Credit: Courtesy of The Wharton School

For the first time ever, a group of 56 second-year MBA students will have the opportunity to “study abroad” for a semester.

The Wharton School recently launched a pilot program in conjunction with its new San Francisco campus, which opened in January. Through the program, a select group of students will be able to study at the school’s West Coast location in the fall semester.

The program is designed to give students an opportunity to immerse themselves in the entrepreneurial and technology-rich environment of the Silicon Valley.

This semester’s application process consisted of questions asking applicants to describe their career goals and explain how a semester in San Francisco would help them grow. In addition, students needed to demonstrate a strong academic record.

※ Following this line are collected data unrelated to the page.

formula & symmetry & method & least pitch of two waveguides at 1310 nm [nm] \\
\hline
YSb$_{3}$Se$_{6}$ & P2$_{1}$/m & MPB, on r²SCAN with the gap of HSE06 & 840 \\
CuGaAl4Se8 & P-42m & MPB, on r²SCAN with the gap of HSE06 & 1421 \\
PtHfS4 & P-3m1 & MPB, on r²SCAN+rVV10 with the gap of HSE06 & 879 \\
LaMg$_{5}$Sb$_{9}$Se$_{9}$S$_{11}$ & Cm & MPB, on r²SCAN with the gap of HSE06 & 1080 \\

Wharton Vice Dean of Innovation Karl Ulrich noted some of the benefits of implementing a semester in San Francisco for second-year MBA students.

“We are blending classroom instruction with extracurricular activities and various kinds of engagement with the regional economy to hopefully create a powerful and cohesive educational experience,” he said.

In order to develop the curriculum for the San Francisco semester, Wharton took students’ career and course interests into consideration.

“We have a curriculum that is fairly tightly integrated in terms of focus and linking the content of the course to the region in some ways,” he said. “Based on the affinity of the students, we ended up with a curriculum very much focused on entrepreneurship and technology, which are also the main strengths of the Bay Area.”

According to Ulrich, each course has a particular focus, with some featuring guest speakers from San Francisco to talk about their professional experiences. Facility tours are also part of the curriculum, such as a tour of Tesla Motors in Fremont, Calif., scheduled for November.

Second-year MBA student Rajeev Jeyakumar, one of the participants in this program, highlighted the semester’s conduciveness to rising entrepreneurs.

“To see the ecosystem and the entrepreneurial culture of the Bay Area is invaluable, even if you are not going to stay there,” he said.

Jeyakumar, who plans to launch his own company in the future, also described the helpful and friendly atmosphere of the program.

“I’ve already met people who are willing to help me out, investors who are willing to give me advice,” he said. “Accelerating the development process for startups is just going to be amazing.”

For Katherine Howell, another second-year MBA student in the program, the opportunity to cultivate relationships in the West Coast was an appealing aspect of the program.

“It helps us develop more because we are surrounded by people who are thinking the same ideas so we can feed off of and learn from each other,” she said. “Being surrounded by the same people and working in the same areas is an experience that I definitely had to take advantage of.”

Jacob Samuelson added that the opportunity to work for companies based in the Silicon Valley will give students a unique first-hand perspective.

“I’m going to work with an education technology company I worked with last summer that is based out here,” Samuelson, another second-year MBA student, said. “Students will be able to do really interesting projects or internships for companies, and being able to work and apply what you are learning in school right away is exciting.”

Although the program is in its early stages, Ulrich noted two potential plans for future expansion.

“We may do an undergraduate version that would meet in the spring … and take the same model to other parts of the world,” he said.